In an interview this week with ESPN.com's Wallace Matthews, Steinbrenner said he expects the Yankees to remain in the family for many generations to come:
I think all of us feel that way. ... This is a family business, and we're all involved. We all love being a part of this. We all know our dad wanted us to be a part of us (sic), and we all know he's watching down on us and happy that we're all a part of it. Believe it or not, to us, that's a big deal. The idea is, let's keep it going.
Steinbrenner also confirmed there have already been discussions among the family to eventually have George Steinbrenner's grandchildren run the franchise: "We got a lot of grandkids, and they're very interested. The idea is, it's time to let the young elephants in the tent, in George's words. So it's begun."
There have been rumblings of the Yankees potentially being put up for sale virtually since George Steinbrenner died in 2010.
In May 2012, Michael O'Keeffe and Bill Madden of the New York Daily News reported the Los Angeles Dodgers' sale seemed to pique the Steinbrenner family's interest in putting the Yankees on the market:
Multiple baseball and finance sources told the Daily News they are hearing that the team the Steinbrenner family has led to seven World Series titles could be put on the block in the wake of the record sale price of $2.175 billion the Los Angeles Dodgers went for in April."There has been chatter all around the banking and financial industries in the city for a couple of weeks now," one high-level baseball source told The News.
Hal Steinbrenner, 46, who inherited the team with his brother, Hank, after their father's death, said they want to keep control of the Yankees because it's their "way of keeping [their] dad's legacy alive."
The Yankees were sold to Steinbrenner in 1973 for a net cost of $8.8 million. The franchise has won seven World Series titles in the subsequent 43 years and become a sports juggernaut in the process.
Matthews broached the topic of selling the Yankees with Steinbrenner because Forbes valued the franchise at $3.2 billion, tied with the Dallas Cowboys for No. 2 in all of sports. Given what his father paid for the team, that would be a nice return on investment.
However, Steinbrenner said "it's all money that we don't really need."
While there's no doubt the Yankees would bring in a huge offer if the Steinbrenner family put them up for sale, they don't have any impetus to do so.
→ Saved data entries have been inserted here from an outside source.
The barriers are those on (001), as the mean of its two sides, in the HSE06-shifted levels, whose ionisation energy is 7.17 eV and affinity 3.99 eV.

| Metal | Φ on (111) (eV) | Barrier for electrons (eV) | Barrier for holes (eV) |
| --- | --- | --- | --- |
| Al | 4.14 | 0.15 | 3.02 |
| Ag | 4.47 | 0.48 | 2.70 |
| Cu | 4.94 | 0.95 | 2.22 |
| Pt | 5.83 | 1.83 | 1.34 |

### Wall times

VASP, r²SCAN+rVV10: the crystal of 40 atoms on a 3×3×2 mesh took 15 minutes on a machine with 16 CPU cores. VASP, HSE06 and r²SCAN+rVV10 together: the crystal of 40 atoms on a 2×2×2 mesh took 120 minutes on a machine with 60 CPU cores. VASP, HSE06 and r²SCAN+rVV10 together: the thin slab of 40 atoms on a 2×1×1 mesh took 52 minutes on half of a machine with 60 CPU cores.

### Result

On (001), the lowest of the faces that give band edges in DFT, the ionisation energy is 7.17 ± 0.10 eV and the electron affinity 3.99 ± 0.10 eV in the HSE06-shifted levels, with a gap of 3.17 eV. These are the means of its two unlike sides. The error in eV is 0.016 for the inner cores' scatter, 0.002 for the field inside, 0.070 for the last step of the relaxation, 0.001 for the mesh and 0.068 for the hybrid's shift, which combine as √(0.016² + 0.002² + 0.070² + 0.001² + 0.068²) = 0.099, and leaves out the functional's own. In r²SCAN+rVV10 they are 6.36 and 4.35 eV, which shows how much the functional matters.

By the Schottky–Mott rule, which ignores the interface's own states, the barrier for electrons from Al is 0.15 eV, and that for holes from Pt is 1.34 eV. Water's redox levels weren't simulated, so nothing is claimed about splitting it.

### Limits

The faces are clean and in vacuum. Water, adsorbates or another termination add dipoles, which would move these levels. Spin–orbit coupling is left out, and would move an edge that lies on a heavy element. (110) gives no band edges, since its two sides differ, and its middle holds a field of about 0.1 V/Å, in a slab 14 Å thick. (010) gives no band edges, since its two sides differ, and its middle holds a field of about 0.2 V/Å, in a slab 10 Å thick.

HSE06's shift comes from a thin slab of (110), a face whose full slab holds an electric field, so it is less sure on the other faces than the ± says.

## Adsorption of small molecules on K₃RbV₈Ag₃AuO₂₄, polymorph F1

### Set-up

The slabs are cut from F1-1, the ordering of polymorph F1 that stands for the most weight at 300 K, 91%. Its indices are those of the surface energies.

The adsorption energy is E = E_both − E_slab − E_molecule, which is negative where the molecule binds. It bears on how the crystal takes to air, and on its use as a sensor or a catalyst.

The face is (1 −1 0), on its best cut. It is the upper side of the (110) slab, whose other side differs and isn't searched. It is in a slab of 80 atoms whose surface cell is 7.27 by 11.50 Å at 98.4°, with one molecule in it. The sites are searched in PET-MAD, an open machine-learned potential trained on r²SCAN, with the D3 dispersion correction added. In each try the molecule is turned at random, lowered at a random place until it touches, and relaxed together with 21 of the slab's atoms. Those over 4 Å under the top are held. Water is also started split, as OH and H. A molecule counts as split if its own bonds have changed. After each try the molecule is taken away and the face relaxed again. If that lies over 0.05 eV under the clean face, the molecule has also set off a change of the face, and E_slab is the changed face's energy. A try doesn't count if it gains over 6 eV, if it only swaps an H with the slab, or if the molecule or a piece of it ends over 4.5 Å from the slab.

### The search

PET-MAD returned −627.1170 eV for the clean slab, and the following for the molecules alone.

| Molecule | Energy (eV) | Bonds (Å) |
| --- | --- | --- |
| H₂O | −15.3019 | O–H 0.96, O–H 0.96 |
| CO₂ | −24.7570 | C–O 1.16, C–O 1.16 |
| CO | −16.0395 | O–C 1.13 |
| NH₃ | −20.7768 | N–H 1.01, N–H 1.01, N–H 1.01 |

#### H₂O

The contacts are the shortest distance from each of the molecule's elements to the slab, and name the molecule's atom first. The height is its mean above the face's outermost atom.

| Started | Ended | Energy (eV) | E_slab (eV) | Adsorption energy (eV) | Its bonds (Å) | Closest contacts (Å) | Height (Å) | Face's largest move (Å) | Counts |
| --- | --- | --- | --- | --- | --- | --- | --- | --- | --- |
| whole | whole | −643.2928 | −627.1170 | −0.874 | O–H 0.96, O–H 0.98 | H–O 1.73, O–Ag 2.42 | 0.59 | 0.14 | yes |
| split | whole | −643.2927 | −627.1170 | −0.874 | O–H 0.96, O–H 0.98 | H–O 1.73, O–Ag 2.42 | 0.56 | 0.15 | yes |
| split | whole | −643.2915 | −627.1170 | −0.873 | O–H 0.96, O–H 0.98 | H–O 1.73, O–Ag 2.42 | 0.57 | 0.17 | yes |
| whole | whole | −643.2890 | −627.1170 | −0.870 | O–H 0.96, O–H 0.98 | H–O 1.77, O–Ag 2.44 | 0.56 | 0.16 | yes |
| whole | whole | −643.1477 | −627.1170 | −0.729 | O–H 0.96, O–H 0.97 | H–O 2.02, O–K 2.74 | 0.67 | 0.23 | yes |
| whole | whole | −643.1473 | −627.1170 | −0.728 | O–H 0.96, O–H 0.97 | H–O 1.98, O–K 2.74 | 0.64 | 0.20 | yes |
| split | whole | −643.1455 | −627.1170 | −0.727 | O–H 0.96, O–H 0.97 | H–O 1.99, O–K 2.73 | 0.65 | 0.22 | yes |
| whole | whole | −643.1291 | −627.1170 | −0.710 | O–H 0.96, O–H 0.97 | H–O 1.83, O–Ag 2.44 | 0.87 | 0.26 | yes |
| whole | whole | −643.1080 | −627.1170 | −0.689 | O–H 0.97, O–H 0.97 | H–O 2.15, O–K 2.81 | 0.59 | 0.47 | yes |
| whole | whole | −643.0730 | −627.1170 | −0.654 | O–H 0.96, O–H 0.97 | H–O 2.11, O–K 2.66 | 0.72 | 0.17 | yes |
| whole | whole | −643.0730 | −627.1170 | −0.654 | O–H 0.96, O–H 0.97 | H–O 2.13, O–K 2.67 | 0.74 | 0.16 | yes |
| split | whole | −643.0725 | −627.1170 | −0.654 | O–H 0.96, O–H 0.97 | H–O 2.15, O–K 2.66 | 0.70 | 0.23 | yes |
| whole | whole | −643.0724 | −627.1170 | −0.653 | O–H 0.96, O–H 0.97 | H–O 2.11, O–K 2.67 | 0.70 | 0.15 | yes |
| split | whole | −643.0668 | −627.1170 | −0.648 | O–H 0.96, O–H 0.97 | H–O 2.25, O–O 2.65 | 0.86 | 0.27 | yes |
| whole | whole | −643.0581 | −627.1170 | −0.639 | O–H 0.96, O–H 0.96 | H–O 2.29, O–K 2.80 | 0.62 | 0.19 | yes |
| whole | whole | −643.0502 | −627.1170 | −0.631 | O–H 0.96, O–H 0.97 | H–O 1.88, O–Ag 2.41 | 1.64 | 0.16 | yes |
| whole | whole | −643.0332 | −627.1170 | −0.614 | O–H 0.96, O–H 0.98 | H–O 1.80, O–Ag 2.39 | 1.79 | 0.15 | yes |
| split | whole | −642.9847 | −627.1170 | −0.566 | O–H 0.96, O–H 0.97 | H–O 2.02, O–O 2.67 | 0.99 | 0.18 | yes |
| split | whole | −642.7418 | −627.1170 | −0.323 | O–H 0.96, O–H 0.97 | H–O 1.87, O–O 2.83 | 1.85 | 0.09 | yes |
| whole | whole | −642.7170 | −627.1170 | −0.298 | O–H 0.96, O–H 0.97 | H–O 1.95, O–O 2.90 | 2.10 | 0.06 | yes |
| whole | whole | −642.6603 | −627.1170 | −0.241 | O–H 0.96, O–H 0.97 | H–O 2.02, O–O 2.98 | 2.61 | 0.07 | yes |
| split | split | −642.6055 | −627.1170 | −0.187 | O–H 0.96 | H–O 0.99, O–V 1.84 | −0.34 | 2.07 | yes |
| split | split | −642.5911 | −627.1170 | −0.172 | O–H 0.96 | H–O 0.97, O–V 1.90 | 0.44 | 1.07 | yes |
| split | split | −642.5523 | −627.1170 | −0.133 | O–H 0.96 | H–O 0.96, O–V 1.90 | 0.31 | 1.01 | yes |
| split | split | −641.8196 | −627.1170 | 0.599 | O–H 0.96 | H–O 0.96, O–Ag 2.04 | 0.99 | 0.71 | yes |
| split | split | −640.9857 | −627.1170 | 1.433 | O–H 0.96 | H–Au 1.53, O–V 1.82 | 0.89 | 1.27 | yes |
| split | split | −638.1115 | −627.1170 | 4.307 | O–H 0.97 | O–O 1.45, H–V 1.79 | 0.42 | 1.75 | yes |
| split | split | −638.0338 | −627.1170 | 4.385 | O–H 0.97 | O–O 1.42, H–Ag 1.61 | 1.09 | 0.52 | yes |

#### CO₂

| Started | Ended | Energy (eV) | E_slab (eV) | Adsorption energy (eV) | Its bonds (Å) | Closest contacts (Å) | Height (Å) | Face's largest move (Å) | Counts |
| --- | --- | --- | --- | --- | --- | --- | --- | --- | --- |
| whole | whole | −652.4458 | −627.1170 | −0.572 | C–O 1.15, C–O 1.17 | O–Ag 2.64, C–O 2.88 | 1.18 | 0.11 | yes |
| whole | whole | −652.4113 | −627.1170 | −0.537 | C–O 1.15, C–O 1.16 | C–O 3.01, O–O 3.09 | 1.05 | 0.20 | yes |
| whole | whole | −652.3985 | −627.1170 | −0.524 | C–O 1.16, C–O 1.16 | C–O 2.94, O–O 3.08 | 1.20 | 0.17 | yes |
| whole | whole | −652.3678 | −627.1170 | −0.494 | C–O 1.15, C–O 1.16 | O–K 2.76, C–O 3.15 | 1.47 | 0.10 | yes |
| whole | whole | −652.3570 | −627.1170 | −0.483 | C–O 1.15, C–O 1.16 | O–K 2.84, C–O 2.91 | 1.32 | 0.06 | yes |
| whole | whole | −652.3471 | −627.1170 | −0.473 | C–O 1.16, C–O 1.16 | C–O 2.86, O–K 2.87 | 1.27 | 0.07 | yes |
| whole | whole | −652.2885 | −627.1170 | −0.415 | C–O 1.15, C–O 1.17 | O–Ag 2.75, C–O 3.17 | 1.80 | 0.18 | yes |
| whole | whole | −652.2823 | −627.1170 | −0.408 | C–O 1.16, C–O 1.17 | O–Ag 2.61, C–O 2.76 | 2.41 | 0.07 | yes |
| whole | whole | −652.2743 | −627.1170 | −0.400 | C–O 1.15, C–O 1.16 | O–K 2.69, C–O 3.19 | 1.37 | 0.07 | yes |
| whole | whole | −652.1965 | −627.1170 | −0.323 | C–O 1.16, C–O 1.16 | O–Ag 2.64, C–O 3.06 | 2.43 | 0.15 | yes |
| whole | whole | −652.1923 | −627.1170 | −0.318 | C–O 1.16, C–O 1.16 | O–Ag 2.64, C–Ag 3.30 | 2.74 | 0.10 | yes |
| whole | whole | −652.1828 | −627.1170 | −0.309 | C–O 1.16, C–O 1.16 | C–O 2.83, O–O 3.02 | 2.42 | 0.11 | yes |
| whole | whole | −652.1486 | −627.1170 | −0.275 | C–O 1.16, C–O 1.16 | C–O 2.82, O–O 3.03 | 2.72 | 0.06 | yes |
| whole | whole | −652.1177 | −627.1170 | −0.244 | C–O 1.16, C–O 1.16 | C–O 2.93, O–O 3.16 | 2.60 | 0.08 | yes |

#### CO

| Started | Ended | Energy (eV) | E_slab (eV) | Adsorption energy (eV) | Its bonds (Å) | Closest contacts (Å) | Height (Å) | Face's largest move (Å) | Counts |
| --- | --- | --- | --- | --- | --- | --- | --- | --- | --- |
| whole | whole | −643.8192 | −627.1170 | −0.663 | O–C 1.12 | C–Ag 2.07, O–O 3.14 | 1.23 | 0.36 | yes |
| whole | whole | −643.8174 | −627.1170 | −0.661 | O–C 1.12 | C–Ag 2.07, O–O 3.13 | 1.58 | 0.28 | yes |
| whole | whole | −643.8167 | −627.1170 | −0.660 | O–C 1.12 | C–Ag 2.07, O–O 3.09 | 1.58 | 0.31 | yes |
| whole | whole | −643.7503 | −627.1170 | −0.594 | O–C 1.12 | C–Ag 2.08, O–Ag 3.18 | 1.74 | 0.30 | yes |
| whole | whole | −643.6866 | −627.1170 | −0.530 | O–C 1.13 | C–Ag 2.12, O–Ag 3.16 | 1.85 | 0.24 | yes |
| whole | whole | −643.4812 | −627.1170 | −0.325 | O–C 1.12 | C–O 2.95, O–O 3.34 | 1.41 | 0.06 | yes |
| whole | whole | −643.4639 | −627.1170 | −0.307 | O–C 1.12 | C–O 3.27, O–O 3.62 | 1.40 | 0.10 | yes |
| whole | whole | −643.4552 | −627.1170 | −0.299 | O–C 1.12 | C–K 3.13, O–O 3.83 | 1.37 | 0.08 | yes |
| whole | whole | −643.3479 | −627.1170 | −0.191 | O–C 1.13 | C–O 3.11, O–O 3.14 | 1.12 | 0.16 | yes |
| whole | whole | −643.3458 | −627.1170 | −0.189 | O–C 1.13 | C–O 3.06, O–O 3.25 | 2.78 | 0.03 | yes |
| whole | whole | −643.3395 | −627.1170 | −0.183 | O–C 1.13 | O–K 3.12, C–O 3.49 | 1.36 | 0.06 | yes |
| whole | whole | −643.3061 | −627.1170 | −0.150 | O–C 1.13 | C–O 3.09, O–O 3.37 | 3.05 | 0.05 | yes |
| whole | whole | −643.3046 | −627.1170 | −0.148 | O–C 1.13 | O–O 3.14, C–O 3.25 | 2.12 | 0.08 | yes |
| whole | whole | −643.2572 | −627.1170 | −0.101 | O–C 1.13 | C–O 3.22, O–O 3.42 | 2.87 | 0.05 | yes |

#### NH₃

| Started | Ended | Energy (eV) | E_slab (eV) | Adsorption energy (eV) | Its bonds (Å) | Closest contacts (Å) | Height (Å) | Face's largest move (Å) | Counts |
| --- | --- | --- | --- | --- | --- | --- | --- | --- | --- |
| whole | whole | −648.9521 | −627.1170 | −1.058 | N–H 1.01, N–H 1.01, N–H 1.02 | H–O 1.98, N–Ag 2.29 | 0.88 | 0.25 | yes |
| whole | whole | −648.9511 | −627.1170 | −1.057 | N–H 1.01, N–H 1.01, N–H 1.02 | H–O 1.99, N–Ag 2.29 | 0.89 | 0.27 | yes |
| whole | whole | −648.9504 | −627.1170 | −1.057 | N–H 1.01, N–H 1.01, N–H 1.02 | H–O 1.98, N–Ag 2.28 | 0.89 | 0.25 | yes |
| whole | whole | −648.7738 | −627.1170 | −0.880 | N–H 1.01, N–H 1.01, N–H 1.01 | N–Ag 2.27, H–O 2.48 | 1.59 | 0.20 | yes |
| whole | whole | −648.7644 | −627.1170 | −0.871 | N–H 1.01, N–H 1.01, N–H 1.01 | N–Ag 2.26, H–O 2.60 | 1.60 | 0.24 | yes |
| whole | whole | −648.7632 | −627.1170 | −0.869 | N–H 1.01, N–H 1.01, N–H 1.01 | N–Ag 2.25, H–O 2.34 | 1.71 | 0.30 | yes |
| whole | whole | −648.7615 | −627.1170 | −0.868 | N–H 1.01, N–H 1.01, N–H 1.01 | N–Ag 2.27, H–O 2.67 | 1.79 | 0.25 | yes |
| whole | whole | −648.6144 | −627.1170 | −0.721 | N–H 1.01, N–H 1.01, N–H 1.02 | H–O 2.55, N–K 2.83 | 0.94 | 0.12 | yes |
| whole | whole | −648.6111 | −627.1170 | −0.717 | N–H 1.01, N–H 1.01, N–H 1.02 | H–O 2.36, N–K 2.83 | 0.93 | 0.13 | yes |
| whole | whole | −648.5947 | −627.1170 | −0.701 | N–H 1.01, N–H 1.01, N–H 1.01 | H–O 2.51, N–K 2.78 | 0.94 | 0.08 | yes |
| whole | whole | −648.5734 | −627.1170 | −0.680 | N–H 1.01, N–H 1.01, N–H 1.01 | H–O 2.44, N–K 2.80 | 0.93 | 0.08 | yes |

They clearly aren't hurting for money, which was one reason the Dodgers were sold four years ago.
The value of sports teams, especially in a market the size of New York, continues to go up. The Steinbrenners know they can wait a long time to put the franchise up for sale without risking any money.
Business people will always explore options, but the marriage between the Steinbrenner family and the New York Yankees figures to continue for many years.